Many industries such as ammunition factories, blue stone quarries and foundries flanked the banks of the Maribyrnong River. Smoke filled the fiery sky, sulphurous fumes rose from furnaces and animal and industrial waste spewed into the Maribyrnong River.
Today the river is clean. No one misses the pollution, but some older locals hark back to the days of manufacturing greatness.
Some wanted the whole of the Maribyrnong River Valley preserved like Ironbridge in England - an industrial valley with a worldwide heritage listing.
Instead preservation has mostly been limited to Pipemakers Park. The 19.3 historical park, run by Parks Victoria, celebrates one of the oldest industrial sites in Australia.
Between 1847-1852, the area housed a boiling down work one of the earliest industries in the Port Phillip District. Huge vats of candle making tallow (boiled animal fat) were floated by barge down the Maribyrnong.
Between 1868 to the 1880s, the park housed the largest meat cannery in Australia. The Melbourne Meat Preserving Company employed 231 men and boys. A huge 1874 bluestone building still stands as testament to this massive meatworks.
Hume Pipeworks, manufactured Walter Hume's 1911 invention, steel-reinforced concrete piping. This new technology took the world by storm drain. Hume's pipes in Melbourne's sewerage and draining systems helped gain Melbourne's reputation as one of the most liveable cities in the world.
Pipemakers Park is named after the workers who once toiled on this site. Sculpture and picnic tables created from the leftover pipes remind visitors of the past. There are also free electric barbecues.

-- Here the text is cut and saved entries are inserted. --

First-principles data

## cobalt triphosphide skutterudite
LDA results
elastic stiffness c33: 361 GPa
elastic stiffness c44: 121 GPa
elastic stiffness c66: 121 GPa

## C15 V2Hf (space group Fd-3m, cubic)
PBE+D3 results
elastic stiffness c33: 163 GPa
elastic stiffness c44: 3.6 GPa
elastic stiffness c66: 3.6 GPa
experimental value: C44 = 17 GPa (Laves C15, 200 K)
| crystal | space group | case | experimental value | theory | remark | result |
|---|---|---|---|---|---|---|
| hexagonal Mn3Pt | P63/mmc, no. 194 | lattice fixed to that of Mn3Pb | unstrained Mn3Pt (phase not stated): ordered moment = 3 μB (for Mn, 77 K, atomically ordered) | DFT-LDA | - | electronic DOS in a window of about ±0.2 eV centered on the Fermi energy 0.978 states/eV per atom; spin polarization around the Fermi energy -63.11 %; maximum atom-resolved spin moment 4.034 μB |
| monoclinic Sc2AlN3 | P2/m, no. 10 | - | - | DFT (PBEsol) | - | average volume per atom 10.3 Å³ per atom |
| PdAl | R-3m | - | - | HISS | - | theoretical band gap 0.00 eV |
| GeSiS4 | I-4 | - | - | DFT-LDA | doubtful | orientationally averaged effective hole mass (harmonic average) 1.009 m_0 |
| triclinic CsTlAg2Br3Cl | P1, no. 1 | - | - | DFT (r2SCAN) | - | orientationally averaged effective hole mass (harmonic average) 0.890 m_0; highest zone-center phonon frequency of the computed cell 263.7 cm⁻¹ |
| orthorhombic Al2STe2 | Imm2, no. 44 | - | - | HISS | without LO-TO splitting | top zone-centre optical mode 489 cm⁻¹ |
| tetragonal Zr2NiAs4 | P-4m2, no. 115 | - | - | hybrid DFT (HSE06) | - | average volume per atom 17.7 Å³ per atom |
| trigonal WMo5N3 | P3m1, no. 156 | - | - | DFT (PBEsol) | - | average volume per atom 11.8 Å³ per atom |
| tetragonal ordered Mg0.25Hg0.25Zn0.5Se | P-4m2, no. 115 | - | - | DFT (r2SCAN) | - | orientationally averaged effective hole mass (harmonic average) 0.305 m_0 |
| YTlGeI6 | P312 | - | - | mBEEF | - | theoretical Eg^dir 3.207 eV |
| ScAlN2 | R3m | +3% uniaxial strain along [0001] | - | hybrid DFT (HSE06) | - | theoretical Eg^dir 4.466 eV |
| rhombohedral ZnAl4Sb4S | R3m, no. 160 | applied [0001]–[1-100] shear of +3.38% | - | DFT-LDA | - | E_strain 2.565 meV/atom; shearing stress (τ) 0.905 GPa |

Calculated properties

CuAl2 (I4/mcm), Ru on Al's site by RPBE + defect scattering theory (remark: not checked against measurements) => direction-averaged residual resistivity per atomic percent in the dilute limit 15.4 μΩ cm per at.%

* monoclinic Sn3GeO8 [Cm, #8], Ge_i (q = 0) defect, 36-atom cell: hybrid DFT (HSE06) (remark: doubtful: the moment doesn't fit the electron count, so bands are partly filled on this k-mesh) calculated largest eigenvalue gap in the neighborhood of the Fermi level 2.287 eV, calculated occupied-unoccupied gap 0.000 eV, total spin magnetic moment of the cell 0.750 μ_B, maximum atom-resolved spin moment 0.384 μ_B
* orthorhombic Fe6B2Ge [Immm, #71]: hybrid DFT (HSE06) density of states within about 0.4 eV of the Fermi energy 0.271 states/eV per atom, spin polarisation of the electronic states near the Fermi level -22.18 %, maximum atom-resolved spin moment 3.021 μ_B
* MgZnSiO4 [Pmc21], Li substituting for Mg, 1 in 4: DFT (PBEsol) energy of substitution 2.77 eV
* Mg2NiAg [P4/mmm]: DFT (LDA) density of states within about 0.4 eV of the Fermi energy 0.414 states/eV per atom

Formula & Symmetry & Functional & Result \\
\hline
NaSb & P21/c & r²SCAN+SOC & energy separation of the spin-split valence bands 0.00 meV; valence-band linear Rashba/Dresselhaus spin-splitting coefficient 0.00 eV Å; magnitude of the conduction-band spin splitting 0.00 meV; spin-splitting strength α in the conduction band 0.00 eV Å \\
monoclinic Bi2FeF8 & C2/m, No. 12 & r²SCAN+U+rVV10 & size of the spin moment per iron atom with spin-orbit interaction included 3.52 μB \\
La2MnZnC & P4/mmm & r2SCAN & L* (CIELAB colour) 77; CIELAB a* 1; b* 3; chroma C* 4 \\
rhombohedral In2Sn & R-3m, No. 166 & r2SCAN & ρ × λ (worst axis) 12.2 ×10⁻¹⁶ Ω m² \\
orthorhombic TbPdAs & Pnma, No. 62 & r2SCAN & PDOS(E_F) of terbium 5d orbitals per eV per atom of Tb 0.032; PDOS(E_F) of palladium 4d orbitals per eV per atom of Pd 0.008; PDOS(E_F) of arsenic 4s orbitals per eV per atom of As 0.00; PDOS(E_F) of arsenic 4p orbitals per eV per atom of As 0.005 \\
ZnSO4 & Pnma & HSE06 & calculated electronic band gap 6.24 eV \\
YPdPtIn & P-3m1 & r2SCAN & heat of formation -0.99 eV atom⁻¹ \\
rhombohedral C12H30Cl3CoN6 & R-3, No. 148 & r²SCAN+rVV10 & electron effective mass m* 31.00 m0 \\
KPt2S3 & R-3m & HSE06 & calculated minimum direct energy gap 2.12 eV; bandgap calculated with spin–orbit coupling (SOC) 2.03 eV; calculated direct gap E_g,dir with spin-orbit coupling included 2.03 eV \\
orthorhombic barium bromide & Pnma, No. 62 & r²SCAN+rVV10 & elastic modulus c44 9.4 GPa; elastic modulus c55 12.6 GPa; elastic modulus c66 18.7 GPa \\
K2InNpO6 & Fm-3m & r²SCAN shifted to the HSE06 gap & direct absorption edge (α = 10 μm⁻¹) 3.88 eV; α at 589 nm (direct transitions only) 0.00 per μm; ideal PCE at 0.5 μm absorber thickness (direct transitions only) 0.6 % \\
C18H26N4O10S2 & P-1 & HSE06 & calculated minimum direct energy gap 4.05 eV; bandgap calculated with spin–orbit coupling (SOC) 3.98 eV \\
trigonal La6CoGe2S14 & P3, No. 143 & r2SCAN & elastic modulus c15 1.4 GPa \\
triclinic Ca3Ge3V2O12 & P-1, No. 2 & r²SCAN+U & number of electrons in occupied 2p states per O atom 5.1; O 2p-band center vs. VBM (occupied states) -4.07 eV \\
orthorhombic BaV10O15 & Cmce, No. 64 & r²SCAN+U & B_0 175 GPa \\
cubic ZrCo2Zn20 & Fd-3m, No. 227 & r2SCAN & DOS at the Fermi level 0.27 per eV per atom \\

When a neutral hydrogen interstitial (H_i) in calcium ruthenium oxide CaRuO4 [I41/amd] (simulation box of 48 atoms) is calculated with N12, the net spin moment of the cell is 0.999 μB and the largest spin moment on one atom is 0.959 μB. When arsenic at the carbon position (AsC) (site 2 of 2) in K2HN3C3O3 [Cmcm] (1 out of 6) is calculated with SCAN+rVV10, the net spin moment of the cell is 1 μB and the largest spin moment on one atom is 0.220 μB. We ran DFT (LDA) on tin at the aluminum position (SnAl) in copper zinc aluminum telluride CuZn2AlTe4 [I-42m] (1 out of 5) (remark: doubtful: the k-mesh, or the interpolation on it, may be too coarse) and found that its net spin moment of the cell is 0.227 μB and its largest spin moment on one atom is 0.038 μB. We ran HISS on iron at the tungsten position (FeW) in tungsten molybdenum selenide WMoSe4 [P-6m2] (1 out of 4) and found that its net spin moment of the cell is 2 μB and its largest spin moment on one atom is 3.266 μB.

DFT results

PBEsol predicts that Ru substituting for Zr in ZrGeO4 in C2/c (1 in 4) (remark: doubtful: it relaxed to a cell whose proportions differ from the given one's by over 8%) has a net μ_spin per cell of 1.999 Bohr magnetons and a largest on-site spin moment of 1.434 Bohr magnetons.
r2SCAN+rVV10 gives Pb substituting for In (next to 1 As and 3 P) in In2Ga4PAs5 in P3m1 (25% Pb) (remark: doubtful) a net μ_spin per cell of 0.444 Bohr magnetons and a largest on-site spin moment of 0.112 Bohr magnetons.
r2SCAN+rVV10 gives P_O (site 1 of 2) in monoclinic NaMn₃O₆ in C2/m (substitution level 1/18) a net μ_spin per cell of 25 Bohr magnetons and a largest on-site spin moment of 2.772 Bohr magnetons.
r2SCAN+D3(BJ) predicts that Hf_Zn in B3 ZnO (substitution level 1/16) (remark: doubtful) has a net μ_spin per cell of 0.000 Bohr magnetons.
vdW-DF gives Mo substituting for Mg in MgVO3 in Cmcm (16.7% Mo) a net μ_spin per cell of 8 Bohr magnetons and a largest on-site spin moment of 1.869 Bohr magnetons.
r²SCAN predicts that Mo_Ni in L12 MnNi₃ in Pm3̄m (4.17% Mo doping) (remark: doubtful) has a net μ_spin per cell of 42 Bohr magnetons and a largest on-site spin moment of 3.625 Bohr magnetons.
PBEsol predicts that Cu substituting for Sn in Sn2TiO4 in P42/mbc (1 in 8) (remark: doubtful) has a net μ_spin per cell of 0.278 Bohr magnetons and a largest on-site spin moment of 0.163 Bohr magnetons.
rev-vdW-DF2 predicts that N_S in hexagonal MoSTe in P6₃mc (substitution level 1/8) (remark: doubtful: the moment doesn't fit the electron count, so bands are partly filled on this k-mesh) has a net μ_spin per cell of 0.559 Bohr magnetons and a largest on-site spin moment of 0.101 Bohr magnetons.
PBEsol predicts that H_O (site 1 of 4) in orthorhombic Mg₂SiO₄ in Cmc2₁ (substitution level 1/24) has a net μ_spin per cell of 1 Bohr magnetons and a largest on-site spin moment of 0.084 Bohr magnetons.
r2SCAN+D3(BJ) predicts that V_La⁰ in rhombohedral LaOH in R3̄m (24-site supercell) has a net μ_spin per cell of 1 Bohr magnetons and a largest on-site spin moment of 0.062 Bohr magnetons.
PBEsol gives Co substituting for Al in chalcopyrite AgAlSe2 in I-42d (25% Co) (remark: doubtful) a net μ_spin per cell of 2.008 Bohr magnetons.
PBEsol predicts that Mn_Ag (site 2 of 4) in monoclinic Ag₄HgGe₂S₇ in Cc (substitution level 1/8) (remark: doubtful: the moment doesn't fit the electron count, so bands are partly filled on this k-mesh) has a net μ_spin per cell of 4.111 Bohr magnetons and a largest on-site spin moment of 3.789 Bohr magnetons.
r²SCAN gives a neutral F vacancy (site 2 of 5) in BaAgF5 in P-1 (28-atom cell) a net μ_spin per cell of 1 Bohr magnetons and a largest on-site spin moment of 0.513 Bohr magnetons.
PBEsol gives a neutral Ge vacancy (site 7 of 10) in Ge5Si2 in Cm (42-atom cell) (remark: doubtful) a net μ_spin per cell of 0.244 Bohr magnetons and a largest on-site spin moment of 0.049 Bohr magnetons.
PBEsol gives P_O (site 2 of 4) in monoclinic CaAl₂O₄ in P2₁/m (12.5% P doping) (remark: doubtful) a net μ_spin per cell of 0.121 Bohr magnetons and a largest on-site spin moment of 0.054 Bohr magnetons.
HSE06 predicts that Sb_Ru in tetragonal BaSrRu₂O₆ in I4̄2m (substitution level 1/6) has a net μ_spin per cell of 9 Bohr magnetons and a largest on-site spin moment of 1.329 Bohr magnetons.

AlB2N3 (Cm) | r2SCAN+rVV10 | minimum first-shell coordination distance d_min of B 1.474 Å | d_max from B to its first coordination shell 1.483 Å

Simulation summary

Task: estimate the GGA-PBEsol result for diamond cubic tin.
Answer: bulk modulus 42 GPa
In the lab, it shows a bulk modulus of 42.5 GPa (semiconducting form).

Q: What does HISS give for Ge₁₃C (I-4m2, No. 119) (under biaxial strain of -1% in the (001) plane) (remark: doubtful)?
A: The calculated smallest direct gap is 0.337 eV.

Task: estimate the N12 result for BeOsGe (I4mm).
Answer: formation energy -0.31 eV per atom

Q: What does r²SCAN give for the rubidium magnesium thallium fluoride RbMgTlF₄ (I4mm, No. 107) (under biaxial strain of -2.4% in the (001) plane)?
A: The lattice constant a is 3.934 Å, the lattice constant c is 14.36 Å, the density is 5.832 g/cm³, the mean distance to the nearest neighbour is 2.211 Å, the shortest distance from Tl to its first shell of neighbours is 2.783 Å and the longest distance from Tl to its first shell of neighbours is 3.086 Å.

Q: What does GGA-PBEsol give for Cd2Zn2STe3 (P3m1)?
A: The shear modulus (Hill average) is 15.79 GPa, the Young's modulus (Hill average) is 42.59 GPa, the elastic constant C11 is 64.31 GPa, the elastic constant C12 is 37.44 GPa, the elastic constant C13 is 32.25 GPa and the elastic constant C33 is 92.57 GPa.

Q: What does HSE06 give for GeSi3 (P2/m) (-1.5% biaxial strain in the (010) plane, other dimensions held)?
A: The mean distance to the nearest neighbour is 2.336 Å, the shortest distance from Si to its first shell of neighbours is 2.306 Å and the longest distance from Si to its first shell of neighbours is 2.383 Å.

Task: estimate the r²SCAN result for intermetallic FeCo₄ (R-3m, No. 166).
Answer: density of states within about 0.2 eV of the Fermi level 0.643 states/eV per atom, spin polarisation near the Fermi level -60.07 % and largest spin moment on one atom 2.840 μB

Task: estimate the GGA-PBEsol result for LuSi₂NbO₈ (I-4, No. 82).
Answer: long-wavelength refractive index (mean over directions) 2.232 and birefringence (extraordinary less ordinary index) -0.052

Task: estimate the GGA-PBEsol result for intermetallic BaSrGa₄ (P6/mmm, No. 191).
Answer: density of states within about 0.2 eV of the Fermi level 0.521 states/eV per atom, Drude plasma energy (mean over directions) 3.211 eV, Drude plasma energy (in the basal plane) 3.765 eV, Drude plasma energy (along c) 1.609 eV, resistivity times mean free path, ρλ (mean over directions) 22.44 10⁻¹⁶ Ω m² and resistivity times mean free path, ρλ (in the basal plane) 17.18 10⁻¹⁶ Ω m²

Task: estimate the LDA+U result for Cd₂Zn₅S₅Te₂ (R3m, No. 160) (remark: doubtful: the gap is so narrow that the bands may be crossed or inverted).
Answer: calculated band gap 0.12 eV

Q: What does r²SCAN give for LaCo₂BGe (I4mm, No. 107)?
A: The resistivity times mean free path, ρλ (along c) is 10.06 10⁻¹⁶ Ω m².

Task: estimate the AM05 result for intermetallic ZrAgCu (I4mm, No. 107).
Answer: volume 16.6 Å³ per atom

cubic ZrOS
functional: LDA
volume: 15 Å³/atom
experimental value: volume 15.40 Å³/atom (diffraction)

TaP [I4₁md], at 4 GPa
functional: PBEsol
shear modulus (Hill average): 125.8 GPa
Young's modulus (Hill average): 320.4 GPa
elastic constant C11: 392.1 GPa
elastic constant C12: 200.5 GPa
elastic constant C13: 161.1 GPa
elastic constant C33: 318.2 GPa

L21 MnNi2Ge
functional: DFT-PBEsol
D(E) averaged from about 0.2 eV below to about 0.2 eV above EF: 0.676 states/eV per atom
average vF: 3.986 10⁵ m/s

Since 1989, Hume's old fitters' and turners' workshop has housed the Living Museum of the West.
This museum breaks with tradition by focussing on oral storytelling and photographs rather than collecting objects. Here you will find information on the West's history from the days when the Wurundjeri people watched over the land through to industrial times.
Outside the Living Museum, the gardens replicate history within a series of garden beds. There are plants like kangaroo grass and yam daisy, once a staple diet of the Wurundjeri people, mosaic hoof prints representing the coming of European livestock, then a colonial garden with cottage plants and stone walls. Further stepping stones lead to the Mediterranean garden reflecting the migrant workers who toiled for Hume's Pipeworks during the 1950s.
There is even a jetty for those wishing to arrive by boat. The Blackbird tourist ferry (c.1926) cruises in as a regular visitor. Her captain, Peter Somerville, claims the Maribyrnong once considered the Cinderella river, is wider and cleaner than its step-sister the Yarra.
Recreational facilities abound in Pipemakers Park. People canoe downstream and cycle along the bluestone banks now lining the river. There are even people fishing as the Maribyrnong regains its title as Bream Stream.
A triumphant return for this once abused and polluted industrial wasteland.